The entrepreneur who builds something from nothing.
The investor who becomes wealthy.
The public figure who embodies upward mobility.
These cases are not typical.
But they are visible and easily repeated as stories. Easy to point to as evidence that the system works.
They serve as proof of possibility.
And once possibility is established, something shifts.
If someone made it, then making it must be possible.
If it is possible, then failure becomes harder to attribute to structure.
The system doesn’t need to deny inequality.
It only needs to produce exceptions.
Turning Behavior Into Identity
At this point, people are already living inside the structure.
But to stabilize it, behavior has to become identity.
This is where consumer culture plays its role.
Throughout the 20th century, American advertising did more than sell products.
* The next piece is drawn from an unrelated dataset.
0.6051], ["O", 0.9347, 0.961, 0.9073], ["La", 0.0701, 0.1191, 0.9065], ["Al", 0.0084, 0.3506, 0.7493], ["La", 0.3002, 0.3786, 0.5849], ["O", 0.2067, 0.0558, 0.9537], ["O", 0.923, 0.7413, 0.9573], ["O", 0.5556, 0.4952, 0.743], ["Al", 0.892, 0.8993, 0.7765], ["O", 0.3346, 0.246, 0.4678], ["O", 0.3206, 0.5854, 0.5754], ["La", 0.8749, 0.6475, 0.8346], ["O", 0.3183, 0.0284, 0.5398], ["Al", 0.4444, 0.9014, 0.9275], ["La", 0.9842, 0.2566, 0.5504], ["La", 0.5596, 0.2764, 0.6384], ["La", 0.769, 0.4569, 0.7241], ["La", 0.336, 0.1818, 0.7285], ["O", 0.6635, 0.2072, 0.8821], ["O", 0.246, 0.5511, 0.7427], ["O", 0.6427, 0.6124, 0.4433], ["O", 0.5383, 0.7878, 0.9475], ["La", 0.0104, 0.8386, 0.6072], ["O", 0.8512, 0.6435, 0.6239], ["O", 0.1088, 0.6068, 0.9798], ["O", 0.7785, 0.9004, 0.7404], ["O", 0.1375, 0.2673, 0.8603], ["O", 0.9892, 0.7765, 0.6796], ["O", 0.7802, 0.7986, 0.469], ["La", 0.9687, 0.5051, 0.9216], ["O", 0.5853, 0.7351, 0.7678], ["O", 0.8281, 0.0028, 0.8093], ["Al", 0.5302, 0.1813, 0.9062], ["O", 0.7532, 0.5503, 0.7882], ["O", 0.8637, 0.4136, 0.9835], ["La", 0.6112, 0.6261, 0.9057], ["O", 0.4081, 0.1992, 0.5963], ["O", 0.8343, 0.8544, 0.5521], ["O", 0.5803, 0.5859, 0.5559], ["O", 0.2313, 0.7919, 0.803], ["O", 0.2255, 0.6355, 0.4395], ["O", 0.6185, 0.2773, 0.7839], ["O", 0.7824, 0.7813, 0.8835], ["O", 0.1145, 0.3718, 0.7871], ["O", 0.2382, 0.5068, 0.8299], ["La", 0.4853, 0.1326, 0.5307], ["O", 0.0213, 0.7111, 0.884], ["La", 0.6542, 0.0763, 0.7683], ["Al", 0.5137, 0.3889, 0.7821], ["O", 0.1444, 0.1045, 0.4467], ["O", 0.4903, 0.277, 0.9467], ["La", 0.7633, 0.3479, 0.8399], ["O", 0.8763, 0.3102, 0.7736], ["O", 0.795, 0.8588, 0.637], ["O", 0.574, 0.8471, 0.6963], ["O", 0.7594, 0.6724, 0.7042], ["O", 0.8894, 0.1007, 0.5419], ["O", 0.8338, 0.5946, 0.5443], ["La", 0.6964, 0.7414, 0.5834], ["Al", 0.1134, 0.4162, 0.8468], ["O", 0.4557, 0.3057, 0.6931], ["O", 0.1471, 0.4869, 0.8968], ["O", 0.4879, 0.0448, 0.7218], ["Al", 0.5333, 0.9813, 0.6749], ["O", 0.646, 0.0262, 0.5531], ["O", 0.9458, 0.7548, 0.7808], ["La", 0.2589, 0.0541, 0.6084], ["La", 0.0855, 0.6801, 0.7329], ["La", 0.7536, 0.0194, 0.8745], ["O", 0.9941, 0.9326, 0.4676], ["O", 0.4097, 0.5869, 0.896], ["O", 0.4703, 0.468, 0.6229]]}, "structure_after_r2scan": {"lattice_angstrom": [[11.361, 0.0, 0.0], [0.0, 11.361, 0.0], [0.0, 0.0, 33.465]], "sites_fractional": [["Ge", 0.022, 0.0079, 0.4235], ["Ge", 0.241, 0.212, 0.4249], ["Ge", 0.9843, 0.4827, 0.4254], ["Ge", 0.2853, 0.7551, 0.4136], ["Ge", 0.4792, 0.97, 0.4279], ["Ge", 0.7782, 0.2662, 0.4301], ["Ge", 0.526, 0.5201, 0.4199], ["Ge", 0.7292, 0.7273, 0.4229], ["Ge", 0.1328, 0.3704, 0.3872], ["Ge", 0.378, 0.1115, 0.3819], ["Ge", 0.1289, 0.8692, 0.3808], ["Ge", 0.3949, 0.6244, 0.3737], ["Ge", 0.6318, 0.3688, 0.3841], ["Ge", 0.8813, 0.1259, 0.3847], ["Ge", 0.6215, 0.8702, 0.3831], ["Ge", 0.8757, 0.6215, 0.3826], ["Ge", 0.0041, 0.2538, 0.341], ["Ge", 0.2498, 0.9966, 0.3382], ["Ge", 0.999, 0.7473, 0.3396], ["Ge", 0.2503, 0.4978, 0.3402], ["Ge", 0.5007, 0.2467, 0.341], ["Ge", 0.7498, 0.0007, 0.3417], ["Ge", 0.5097, 0.7568, 0.3349], ["Ge", 0.7514, 0.4968, 0.3398], ["Ge", 0.125, 0.125, 0.297], ["Ge", 0.375, 0.375, 0.297], ["Ge", 0.125, 0.625, 0.297], ["Ge", 0.375, 0.875, 0.297], ["Ge", 0.625, 0.125, 0.297], ["Ge", 0.875, 0.375, 0.297], ["Ge", 0.625, 0.625, 0.297], ["Ge", 0.875, 0.875, 0.297], ["Ge", 0.0, 0.0, 0.2546], ["Ge", 0.25, 0.25, 0.2546], ["Ge", 0.0, 0.5, 0.2546], ["Ge", 0.25, 0.75, 0.2546], ["Ge", 0.5, 0.0, 0.2546], ["Ge", 0.75, 0.25, 0.2546], ["Ge", 0.5, 0.5, 0.2546], ["Ge", 0.75, 0.75, 0.2546], ["Ge", 0.125, 0.375, 0.2122], ["Ge", 0.375, 0.125, 0.2122], ["Ge", 0.125, 0.875, 0.2122], ["Ge", 0.375, 0.625, 0.2122], ["Ge", 0.625, 0.375, 0.2122], ["Ge", 0.875, 0.125, 0.2122], ["Ge", 0.625, 0.875, 0.2122], ["Ge", 0.875, 0.625, 0.2122], ["Ge", 0.0, 0.25, 0.1697], ["Ge", 0.25, 0.0, 0.1697], ["Ge", 0.0, 0.75, 0.1697], ["Ge", 0.25, 0.5, 0.1697], ["Ge", 0.5, 0.25, 0.1697], ["Ge", 0.75, 0.0, 0.1697], ["Ge", 0.5, 0.75, 0.1697], ["Ge", 0.75, 0.5, 0.1697], ["Ge", 0.125, 0.125, 0.1273], ["Ge", 0.375, 0.375, 0.1273], ["Ge", 0.125, 0.625, 0.1273], ["Ge", 0.375, 0.875, 0.1273], ["Ge", 0.625, 0.125, 0.1273], ["Ge", 0.875, 0.375, 0.1273], ["Ge", 0.625, 0.625, 0.1273], ["Ge", 0.875, 0.875, 0.1273], ["Ge", 0.0007, 0.9991, 0.0831], ["Ge", 0.247, 0.2529, 0.0837], ["Ge", 0.9954, 0.5025, 0.0877], ["Ge", 0.2464, 0.7539, 0.0837], ["Ge", 0.4947, 0.0085, 0.0838], ["Ge", 0.7445, 0.2504, 0.0843], ["Ge", 0.4932, 0.5043, 0.0832], ["Ge", 0.7476, 0.754, 0.086], ["Ge", 0.1163, 0.3826, 0.0445], ["Ge", 0.3689, 0.1306, 0.0384], ["Ge", 0.1195, 0.8714, 0.0385], ["Ge", 0.3664, 0.6302, 0.0388], ["Ge", 0.615, 0.3722, 0.0423], ["Ge", 0.8869, 0.1394, 0.0403], ["Ge", 0.619, 0.8729, 0.0426], ["Ge", 0.8696, 0.6249, 0.047], ["Ge", 0.9699, 0.3007, 0.9975], ["Ge", 0.2477, 0.9972, 0.9976], ["Ge", 0.0043, 0.7177, 0.0007], ["Ge", 0.2213, 0.5145, 0.0005], ["Ge", 0.5161, 0.2346, 0.9953], ["Ge", 0.7269, 0.0312, 0.0107], ["Ge", 0.4738, 0.7813, 0.9983], ["Ge", 0.743, 0.5021, 0.0065], ["O", 0.9411, 0.4656, 0.8478], ["Al", 0.3677, 0.3777, 0.4897], ["O", 0.7443, 0.5095, 0.8846], ["La", 0.6415, 0.4509, 0.5245], ["O", 0.3677, 0.9454, 0.6478], ["O", 0.0015, 0.0138, 0.6338], ["Al", 0.4379, 0.5955, 0.5908], ["La", 0.7562, 0.9945, 0.5029], ["O", 0.3322, 0.8614, 0.8917], ["O", 0.5138, 0.0033, 0.8165], ["O", 0.1049, 0.004, 0.8418], ["O", 0.4581, 0.7328, 0.6134], ["O", 0.1877, 0.1289, 0.6711], ["O", 0.1059, 0.2436, 0.5855], ["O", 0.9511, 0.4635, 0.7156], ["O", 0.5115, 0.022, 0.9135], ["Al", 0.1825, 0.5793, 0.4854], ["O", 0.8737, 0.1731, 0.8625], ["Al", 0.2245, 0.4527, 0.7825], ["La", 0.3491, 0.5097, 0.6884], ["O", 0.2907, 0.4265, 0.9671], ["Al", 0.5733, 0.587, 0.7844], ["La", 0.9345, 0.7238, 0.5073], ["O", 0.5426, 0.0175, 0.4721], ["La", 0.2212, 0.6939, 0.869], ["O", 0.1517, 0.8493, 0.7307], ["O", 0.2397, 0.4496, 0.5043], ["O", 0.6652, 0.5722, 0.9696], ["O", 0.6955, 0.3861, 0.6617], ["O", 0.4532, 0.3369, 0.531], ["O", 0.3363, 0.3486, 0.7752], ["O", 0.2094, 0.8004, 0.6072], ["O", 0.3168, 0.7169, 0.6842], ["O", 0.0105, 0.276, 0.949], ["O", 0.9934, 0.9768, 0.7703], ["Al", 0.8969, 0.568, 0.5855], ["O", 0.0303, 0.6439, 0.5758], ["Al", 0.1797, 0.6933, 0.5691], ["La", 0.1872, 0.9245, 0.4981], ["La", 0.3123, 0.3968, 0.8983], ["O", 0.378, 0.2038, 0.8768], ["La", 0.0469, 0.9993, 0.7004], ["O", 0.0705, 0.892, 0.5473], ["Al", 0.784, 0.3563, 0.6212], ["O", 0.1704, 0.7053, 0.5154], ["La", 0.3535, 0.8352, 0.7434], ["O", 0.7414, 0.2133, 0.4774], ["O", 0.915, 0.4295, 0.6061], ["La", 0.3331, 0.0262, 0.8446], ["Al", 0.3372, 0.7947, 0.6393], ["O", 0.6355, 0.1276, 0.986], ["O", 0.7041, 0.3277, 0.5767], ["O", 0.5898, 0.0829, 0.6537], ["O", 0.513, 0.4896, 0.8206], ["O", 0.3697, 0.8993, 0.9803], ["La", 0.0483, 0.297, 0.657], ["O", 0.88, 0.38, 0.4457], ["O", 0.8613, 0.2245, 0.6293], ["Al", 0.894, 0.8062, 0.9122], ["Al", 0.6455, 0.7842, 0.7276], ["O", 0.4737, 0.4614, 0.4647], ["Al", 0.1325, 0.9278, 0.7937], ["O", 0.0407, 0.2224, 0.7271], ["O", 0.1989, 0.4206, 0.648], ["O", 0.2402, 0.0318, 0.7758], ["Al", 0.8084, 0.735, 0.6639], ["O", 0.3611, 0.8673, 0.4436], ["O", 0.0321, 0.5545, 0.4696], ["La", 0.9927, 0.1612, 0.8085], ["La", 0.7591, 0.0556, 0.6138], ["O", 0.8974, 0.9607, 0.9164], ["La", 0.0445, 0.1116, 0.9054], ["Al", 0.9826, 0.3512, 0.7497], ["La", 0.2681, 0.3793, 0.5824], ["O", 0.1895, 0.0493, 0.9542], ["O", 0.909, 0.7394, 0.9605], ["O", 0.5248, 0.4947, 0.7434], ["Al", 0.8588, 0.8975, 0.776], ["O", 0.3268, 0.2441, 0.4671], ["O", 0.2918, 0.5898, 0.5741], ["La", 0.8494, 0.6503, 0.8346], ["O", 0.3023, 0.0219, 0.5388], ["Al", 0.4304, 0.9008, 0.9282], ["La", 0.9326, 0.2674, 0.5522], ["La", 0.5197, 0.2784, 0.6397], ["La", 0.7366, 0.4532, 0.7254], ["La", 0.293, 0.1843, 0.7288], ["O", 0.6352, 0.2067, 0.878], ["O", 0.2165, 0.5523, 0.7433], ["O", 0.6362, 0.6124, 0.4423], ["O", 0.5242, 0.7854, 0.9482], ["La", 0.9728, 0.8413, 0.6045], ["O", 0.8121, 0.6533, 0.6182], ["O", 0.1051, 0.6092, 0.9795], ["O", 0.7476, 0.8976, 0.7395], ["O", 0.1137, 0.2646, 0.8595], ["O", 0.9553, 0.7709, 0.6767], ["O", 0.7744, 0.7958, 0.4667], ["La", 0.9441, 0.5097, 0.92], ["O", 0.5557, 0.7319, 0.7683], ["O", 0.7882, 0.991, 0.8105], ["Al", 0.5064, 0.1755, 0.9037], ["O", 0.7239, 0.5501, 0.7897], ["O", 0.8606, 0.4123, 0.9849], ["La", 0.5906, 0.6203, 0.906], ["O", 0.3725, 0.1964, 0.5955], ["O", 0.82, 0.8344, 0.5489], ["O", 0.5566,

It sold interpretations.
A house became proof of stability and success.
A car became proof of independence.
Consumption became a reward for effort.
As historian William Leach observed, American consumer culture elevated acquisition as a path to happiness and made money the primary measure of value.
That message didn’t stay in advertising.
It moved into television, then into reality programming, then into social media.
Now it is constant.
People don’t just live their lives.
They display them.
Success is visible and comparable.
“Keeping up with the Joneses” was intensified, normalized, and recast as aspiration.
To have more is now to be more.
The Inversion
This is where the shift completes.
What Adam Smith described as a dangerous tendency among elites becomes something closer to a general expectation.
Self-interest is no longer something to restrain.
It becomes something to respect.
Even admire.
At the same time, its opposite is recoded.
Dependence becomes weakness.
Collective provision becomes inefficiency.
Structural explanation becomes excuse.
The original warning is inverted.
What was once a description of how power behaves becomes a guideline for how people should live.
Not because anyone formally declared it.
Because everything around them reinforces it.
No Master Plan, Just Alignment
This doesn’t require a conspiracy.
There doesn’t need to be a room where this was designed.
Those with advantages operate within incentives that already favor accumulation.
Policies that support those incentives are adopted because they align with existing interests.
Narratives that justify those policies spread because they make outcomes feel legitimate.
Others adapt because adaptation is rational.
If stability depends on individual accumulation, people focus on accumulating.
If risk is individualized, people prioritize themselves.
If failure is personalized, people distance themselves from it.
Over time, alignment emerges.
What It Becomes
The United States still argues about ideology.
But across those arguments, a shared baseline remains.
People are expected to secure their own stability.
Compete as individuals.
Interpret outcomes as personal.
Treat success as earned and failure as deserved.
Not everyone believes this fully.
But most people recognize it.
And more importantly, most people operate within it.
What began as a warning about how elites behave has become something closer to a common moral reflex.
The vile maxim did not spread because it was taught.
It spread because it was built into the environment.
And once it feels like reality, it no longer needs to be defended.